So far in the examples and exercises we have found the following derivatives.

	\(f(x)\)	\(f'(x)\)
constant	\(c\)	0
linear	\(ax+b\)	\(a\)
	\(x^2\)	\(2x\)
	\(x^3\)	\(3x^2\)

Note that the example \(f(x) = ax+b\) includes the case \(f(x) = x\), which has derivative \(f'(x) = 1\). Since we have seen that

\[ \dfrac{d}{dx} (x) = 1, \qquad \dfrac{d}{dx} (x^2) = 2x \qquad\text{and}\qquad \dfrac{d}{dx} (x^3) = 3x^2, \]

it is natural to conjecture that the derivative of \(x^n\) is \(nx^{n-1}\).

We will now compute the derivative of \(f(x) = x^n\), for any positive integer \(n\). To do so, we need the binomial expansion

\[ (a+b)^n = a^n + \dbinom{n}{1} a^{n-1} b + \dbinom{n}{2} a^{n-2} b^2 + \dots + \dbinom{n}{n-2} a^2 b^{n-2} + \dbinom{n}{n-1} a b^{n-1} + b^n. \]

See the module The binomial theorem for details.

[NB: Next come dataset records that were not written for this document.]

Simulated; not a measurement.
{"formula": "BaMg4Si3", "space_group": "P4/mmm", "property": "orbital make-up of the electronic states", "method": {"name": "r²SCAN, with Löwdin's projections of the states", "program": "our DFT code", "known_error": "In our tests on 61 crystals, our DFT code and VASP agreed within 0.05 eV on a centre and 1 point on a share nine times in ten, but another choice of orbitals often changes a share by 10 to 60% of itself, and typically moves a centre by 0.1 eV, or by 0.3 for an early metal's d and 0.7 for a metal's p."}, "notes": ["Our DFT code projects the states on free atoms' orbitals, made orthogonal by Löwdin's method, and our own script averages over energy, so counts and shares are approximate.", "A shell's centre is the mean energy of the middle 80% of its filled states, over all its element's atoms, and its marks are the means around their 10% and 90% points. Its count includes its share of the bonds, so a formally empty shell has one too.", "Energies are from the Fermi level, and states are counted down to −17 eV. A shell may have gaps between its marks, so its centre is a mean and needn't be a level. Weight in a distant band can pull a mark far out, and the centre too.", "Densities of states are of both spins, and are converged to about 5%, except beside narrow peaks and in dips. Those at the Fermi level are averaged over about 0.1 eV, so beside a steep edge they take in its tail.", "The rest of the states lies in shells that aren't named, such as most elements' outer s, or in no orbital, as between the atoms. Most metals' empty p shells aren't projected on, so their neighbours' counts and shares take in part of that weight.", "The empty d shell of Ba is projected on for the shares, and not for the counts.", "The d shell of Ba is wide enough to take in part of the neighbours' states, so its weight at the Fermi level can be too high.", "These states are calculated without spin–orbit coupling, which would split Ba 5p."], "values": {"filled_shells": {"Ba 5p": {"electrons_per_atom": 6.0, "centre_eV": -13.66, "lower_mark_eV": -13.8, "upper_mark_eV": -12.9}, "Si 3p": {"electrons_per_atom": 4.2, "centre_eV": -2.39, "lower_mark_eV": -4.8, "upper_mark_eV": -0.8}}, "states_at_the_fermi_level_per_eV_per_atom": 0.11, "mean_states_per_eV_per_atom_in_ranges_from_the_fermi_level": {"−1.5 to 0 eV": 0.32, "−0.3 to 0 eV": 0.26, "0 to 0.3 eV": 0.051, "0 to 1.5 eV": 0.25}, "shares_at_the_fermi_level_percent": {"Si 3p": 61, "Ba 5d": 22, "the rest": 17}, "states_at_the_fermi_level_per_eV_per_atom_of_its_element": {"Ba 5d": 0.19, "Si 3p": 0.17}}, "structure": {"cell": {"a": 4.61, "c": 8.593}, "sites": [["Ba", "1a", 0, 0, 0], ["Mg", "4i", 0, 0.5, 0.3176], ["Si", "1b", 0, 0, 0.5], ["Si", "2h", 0.5, 0.5, 0.1427]], "relaxed_in": "r²SCAN", "starting_structure": "a measured one from the Crystallography Open Database"}, "ground_state": {"method": "r²SCAN", "program": "our DFT code", "energy_above_hull_meV_per_atom": 0, "magnetic_order": "none"}, "notes_on_the_results": {"notes": ["Within 1.5 eV of the Fermi level the density of states, per eV and atom and averaged over about 0.1 eV, is highest (0.60) at +1.25 eV. Within 1.5 eV of the Fermi level it is lowest (0.048) at +0.20 eV."]}, "run_times": {"this_property": ["Our DFT code, r²SCAN single point with density of states, 2 runs (8 atoms, 256 k-points, 1,568-point k-mesh for the density of states): 6 to 11 s each on 16 vCPUs.", "Of these, the runs added for the analysis of the shells used 96 vCPU-seconds.", "Of these, the runs added for the analysis of the Fermi level used 2.9 vCPU-minutes."]}}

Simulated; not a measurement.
{"formula": "Ti3Co2Ag", "space_group": "P4/mmm", "property": "orbital make-up of the electronic states", "method": {"name": "r²SCAN, with Löwdin's projections of the states", "program": "our DFT code", "known_error": "In our tests on 61 crystals, our DFT code and VASP agreed within 0.05 eV on a centre and 1 point on a share nine times in ten, but another choice of orbitals often changes a share by 10 to 60% of itself, and typically moves a centre by 0.1 eV, or by 0.3 for an early metal's d and 0.7 for a metal's p."}, "notes": ["Our DFT code projects the states on free atoms' orbitals, made orthogonal by Löwdin's method, and our own script averages over energy, so counts and shares are approximate.", "A shell's centre is the mean energy of the middle 80% of its filled states, over all its element's atoms, and its marks are the means around their 10% and 90% points. Its count includes its share of the bonds, so a formally empty shell has one too.", "Energies are from the Fermi level, and states are counted down to −12 eV, or −17 for Ti 3d. A shell may have gaps between its marks, so its centre is a mean and needn't be a level. Weight in a distant band can pull a mark far out, and the centre too.", "Densities of states are of both spins, and are converged to about 5%, except beside narrow peaks and in dips. Those at the Fermi level are averaged over about 0.1 eV, so beside a steep edge they take in its tail.", "The rest of the states lies in shells that aren't named, such as most elements' outer s, or in no orbital, as between the atoms. Most metals' empty p shells aren't projected on, so their neighbours' counts and shares take in part of that weight.", "The remaining notes are on the crystal's structure and ground state.", "r²SCAN puts the magnetic metals Cr, Fe and Co too low in energy beside many of their compounds, so one that has been made can seem unstable, most of all where that element is among its competing phases.", "r²SCAN can give a metal moments that are too large, or that the real one lacks, and can choose the wrong order."], "values": {"filled_shells": {"Ti 3d": {"electrons_per_atom": 2.9, "centre_eV": -1.9, "lower_mark_eV": -4.3, "upper_mark_eV": -0.3}, "Co 3d": {"electrons_per_atom": 7.8, "centre_eV": -2.51, "lower_mark_eV": -3.9, "upper_mark_eV": -1.3}, "Ag 4d": {"electrons_per_atom": 9.7, "centre_eV": -5.32, "lower_mark_eV": -6.1, "upper_mark_eV": -4.2}}, "states_at_the_fermi_level_per_eV_per_atom": 0.63, "mean_states_per_eV_per_atom_in_ranges_from_the_fermi_level": {"−1.5 to 0 eV": 0.82, "−0.3 to 0 eV": 0.76, "0 to 0.3 eV": 0.63, "0 to 1.5 eV": 1.14}, "shares_at_the_fermi_level_percent": {"Ti 3d": 72, "Co 3d": 11, "Ag 4d": 2, "the rest": 15}, "states_at_the_fermi_level_per_eV_per_atom_of_its_element": {"Ti 3d": 0.9, "Co 3d": 0.22, "Ag 4d": 0.067}}, "structure": {"cell": {"a": 2.93, "c": 10.211}, "sites": [["Ti", "1a", 0, 0, 0], ["Ti", "2g", 0, 0, 0.2988], ["Co", "2h", 0.5, 0.5, 0.1455], ["Ag", "1d", 0.5, 0.5, 0.5]], "relaxed_in": "r²SCAN", "starting_structure": "a guess, made by putting other elements into a known structure and scaling its cell"}, "ground_state": {"method": "r²SCAN", "program": "our DFT code", "energy_above_hull_meV_per_atom": 72, "magnetic_order": "ferromagnetic"}, "notes_on_the_results": {"notes": ["Within 1.5 eV of the Fermi level the density of states, per eV and atom and averaged over about 0.1 eV, is highest (1.91) at +1.35 eV. Within 1.5 eV of the Fermi level it is lowest (0.58) at −0.80 eV."]}, "run_times": {"this_property": ["Our DFT code, r²SCAN single point with density of states (6 atoms, 576 k-points, 3,388-point k-mesh for the density of states, spin-polarised): 30 s on 16 vCPUs (AMD EPYC)."]}}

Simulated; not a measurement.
{"formula": "BaAgSn2", "space_group": "Cmcm", "property": "electric field gradients and quadrupole couplings", "method": {"name": "r²SCAN", "program": "dft", "known_error": "In our tests on 74 crystals, 83 quadrupole couplings of various elements lay typically 10% from the measured ones, and within 25% four times in five, though small ones can be far off."}, "notes": ["The gradients are for atoms at rest. Vzz is the tensor's principal value of largest size. A coupling is the size of eQVzz/h, for the isotope's tabulated quadrupole moment Q (Stone, IAEA, INDC(NDS)-0833, 2021). A site's number counts its element's sites in the structure's order.", "Spin–orbit coupling is left out, which can move the gradients at and beside Sn. In our tests it moved some heavy elements' by next to nothing, and Bi's in Bi₂Se₃ by over half."], "caution": "Some of these results are doubtful; see the notes after them.", "structure": {"cell": {"a": 4.931, "b": 20.553, "c": 4.714}, "sites": [["Ba", "4c", 0, 0.1071, 0.25], ["Ag", "4c", 0, 0.3263, 0.25], ["Sn", "4c", 0, 0.4607, 0.25], ["Sn", "4c", 0, 0.7515, 0.25]], "relaxed_in": "r²SCAN", "starting_structure": "a guess, made by putting other elements into another crystal's structure, and relaxing or resizing it with learned potentials"}, "values": {"sites": {"Ba": {"Vzz_1e21_V_per_m2": -2.87, "asymmetry": 0.27, "Vzz_axis": "along c", "isotope": "137Ba", "quadrupole_coupling_size_MHz": 16.4, "highest_NQR_line_MHz": 8.3}, "Ag": {"Vzz_1e21_V_per_m2": -2.89, "asymmetry": 0.31}, "Sn1": {"Vzz_1e21_V_per_m2": 9.03, "asymmetry": 0.37}, "Sn2": {"Vzz_1e21_V_per_m2": -19.9, "asymmetry": 0.32}}}, "ground_state": {"method": "r²SCAN", "program": "dft", "energy_above_hull_meV_per_atom": 3, "magnetic_order": "none"}, "notes_on_the_results": {"notes": ["At Ag, Sn1 and Sn2, a coarser mesh of k-points may change the gradient by up to a quarter, or by 0.04 × 10²¹ V/m² where it is small."]}, "run_times": {"this_property": ["r²SCAN single point with electric field gradients, 2 runs (8 atoms): 12 s (800 k-points) and 28 s (1,728 k-points) on 16 vCPUs (AMD EPYC)."]}}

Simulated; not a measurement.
{"formula": "CsBiSnBr6", "space_group": "P312", "property": "electric field gradients and quadrupole couplings", "method": {"name": "r²SCAN+rVV10", "program": "dft", "known_error": "In our tests on 74 crystals, 83 quadrupole couplings of various elements lay typically 10% from the measured ones, and within 25% four times in five, though small ones can be far off."}, "notes": ["The gradients are for atoms at rest. Vzz is the tensor's principal value of largest size. A coupling is the size of eQVzz/h, for the isotope's tabulated quadrupole moment Q (Stone, IAEA, INDC(NDS)-0833, 2021, and for Bi arXiv:2503.19488). The gradients are calculated with harder PAW data than usual, which can change the gradients at elements other than Bi by about a tenth.", "Spin–orbit coupling is left out, which can move the gradients at and beside Bi and Sn. In our tests it moved some heavy elements' by next to nothing, and Bi's in Bi₂Se₃ by over half.", "The remaining notes are on the crystal's structure and ground state.", "Without spin–orbit coupling, the gap in r²SCAN+rVV10 of a compound of Pb, Bi or Po can be far wider than the real one, as it is in PbTe and Bi₂Te₃.", "With spin–orbit coupling a gap in r²SCAN+rVV10 is usually too narrow, so it needn't be nearer the real one than the gap without."], "caution": "Some of these results are doubtful; see the notes after them.", "values": {"sites": {"Cs": {"Vzz_1e21_V_per_m2": -0.48, "asymmetry": 0.0, "isotope": "133Cs", "quadrupole_coupling_size_MHz": 0.04, "highest_NQR_line_MHz": 0.009}, "Bi": {"Vzz_1e21_V_per_m2": -1.59, "asymmetry": 0.0, "Vzz_axis": "along c", "isotope": "209Bi", "quadrupole_coupling_size_MHz": 16.2, "highest_NQR_line_MHz": 2.7}, "Sn": {"Vzz_1e21_V_per_m2": -0.094, "asymmetry": 0.0}, "Br": {"Vzz_1e21_V_per_m2": -16.5, "asymmetry": 0.96, "isotope": "79Br", "quadrupole_coupling_size_MHz": 123, "highest_NQR_line_MHz": 70.5}}}, "structure": {"cell": {"a": 7.597, "c": 7.475}, "sites": [["Cs", "1a", 0, 0, 0], ["Bi", "1d", "1/3", "2/3", 0.5], ["Sn", "1f", "2/3", "1/3", 0.5], ["Br", "6l", 0.0106, 0.3907, 0.2685]], "relaxed_in": "r²SCAN+rVV10", "starting_structure": "a calculated one from the Alexandria database"}, "ground_state": {"method": "r²SCAN+rVV10", "program": "dft", "energy_above_hull_meV_per_atom": 58, "magnetic_order": "none"}, "notes_on_the_results": {"notes": ["By Löwdin's projections, Bi's p orbital along the axis of Vzz holds 0.66 electrons, and the two across it 0.66 each on average. These counts move charge from anions to cations, so they compare only between sites with like neighbours, and to about 0.03 electron. In our tests an imbalance of under 0.2 electron followed the gradient poorly.", "Where the asymmetry is near 1, Vzz's sign and axis say little."]}, "run_times": {"this_property": ["r²SCAN+rVV10 single point with electric field gradients (9 atoms, 5×5×5 k-mesh, 800 eV cutoff): 2.0 min on 4 vCPUs (Intel Xeon).", "r²SCAN+rVV10 single point (9 atoms, 5×5×5 k-mesh): 39 s on 4 vCPUs (Intel Xeon).", "Together these used 11 vCPU-minutes."]}}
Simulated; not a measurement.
{"formula": "YNi4ZnSn2", "space_group": "R-3m", "property": "electric field gradients and quadrupole couplings", "method": {"name": "r²SCAN", "program": "our DFT code", "known_error": "In our tests on 74 crystals, 83 quadrupole couplings of various elements lay typically 10% from the measured ones, and within 25% four times in five, though small ones can be far off."}, "notes": ["The gradients are for atoms at rest. Vzz is the tensor's principal value of largest size. A coupling is the size of eQVzz/h, for the isotope's tabulated quadrupole moment Q (Stone, IAEA, INDC(NDS)-0833, 2021). A site's number counts its element's sites in the structure's order.", "Spin–orbit coupling is left out, which can move the gradients at and beside Sn. In our tests it moved some heavy elements' by next to nothing, and Bi's in Bi₂Se₃ by over half."], "caution": "Some of these results are doubtful; see the notes after them.", "values": {"sites": {"Y": {"Vzz_1e21_V_per_m2": -1.76, "asymmetry": 0.0}, "Ni1": {"Vzz_1e21_V_per_m2": 0.73, "asymmetry": 0.0, "isotope": "61Ni", "quadrupole_coupling_size_MHz": 2.87, "highest_NQR_line_MHz": 1.43}, "Ni2": {"Vzz_1e21_V_per_m2": -1.01, "asymmetry": 0.0, "isotope": "61Ni", "quadrupole_coupling_size_MHz": 3.94, "highest_NQR_line_MHz": 1.97}, "Zn": {"Vzz_1e21_V_per_m2": -0.71, "asymmetry": 0.0, "Vzz_axis": "along c (towards a neighbouring Ni)", "isotope": "67Zn", "quadrupole_coupling_size_MHz": 2.1, "highest_NQR_line_MHz": 0.631}, "Sn": {"Vzz_1e21_V_per_m2": 9.87, "asymmetry": 0.0}}}, "structure": {"cell": {"a": 4.219, "c": 24.669}, "sites": [["Y", "3a", 0, 0, 0], ["Ni", "6c", 0, 0, 0.135], ["Ni", "6c", 0, 0, 0.4036], ["Zn", "3b", 0, 0, 0.5], ["Sn", "6c", 0, 0, 0.2433]], "relaxed_in": "r²SCAN", "starting_structure": "a calculated one from the Alexandria database"}, "ground_state": {"method": "r²SCAN", "program": "our DFT code", "energy_above_hull_meV_per_atom": 91, "magnetic_order": "none"}, "notes_on_the_results": {"notes": ["The gradient at Ni1 and Ni2 is less sure than the known error says. In our repeats of gradients over 0.3 × 10²¹ V/m² that passed our other checks, our DFT code's and VASP's sizes differed by over a quarter at 17 of 48 sites of Ni and 12 of 44 of Ir, against 4% of all others.", "At Y, Ni1, Ni2 and Sn, a coarser mesh of k-points may change the gradient by up to a quarter, or by 0.04 × 10²¹ V/m² where it is small."]}, "run_times": {"this_property": ["Our DFT code, r²SCAN single point with electric field gradients, 2 runs (8 atoms): 13 s (3,200 k-points) and 15 s (1,728 k-points) on 16 vCPUs."]}}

We begin by using the binomial theorem to expand

\begin{align*} f(x + \Delta x) &= (x + \Delta x)^n \\ &= x^n + \dbinom{n}{1} x^{n-1} (\Delta x) + \dbinom{n}{2} x^{n-2} (\Delta x)^2 + \dots + \dbinom{n}{n-1} x (\Delta x)^{n-1} + (\Delta x)^n. \end{align*}

We can then compute

\begin{align*} \dfrac{f(x+\Delta x) - f(x)}{\Delta x} &= \dfrac{(x+\Delta x)^n - x^n}{\Delta x} \\ &= \dbinom{n}{1} x^{n-1} + \dbinom{n}{2} x^{n-2} (\Delta x) + \dots + \dbinom{n}{n-1} x (\Delta x)^{n-2} + (\Delta x)^{n-1}. \end{align*}

The last line has a \(\Delta x\) in every term except the first. Since \(\binom{n}{1} = n\), we have

\begin{align*} f'(x) &= \lim_{\Delta x \to 0} \dfrac{f(x + \Delta x) - f(\Delta x)}{\Delta x} \\ &= nx^{n-1}. \end{align*}

The fact that the derivative of \(x^n\) is \(nx^{n-1}\) holds more generally than just when \(n\) is a positive integer. The next exercise shows it is also true when \(n=-1\). exercise 14, later in this module, shows how to find the derivative of negative integer powers of \(x\) in general.

Exercise 5

Prove that the derivative of \(f(x) = \dfrac{1}{x}\) is \(f'(x) = - \dfrac{1}{x^2}\). That is, prove that

\[ \dfrac{d}{dx}(x^{-1}) = -x^{-2}. \]

In fact, it's also true that for any non-zero rational number (i.e., fraction) \(n\), the derivative of \(f(x) = x^n\) is \(f'(x) = nx^{n-1}\). See exercises 20 and 21 later in this module.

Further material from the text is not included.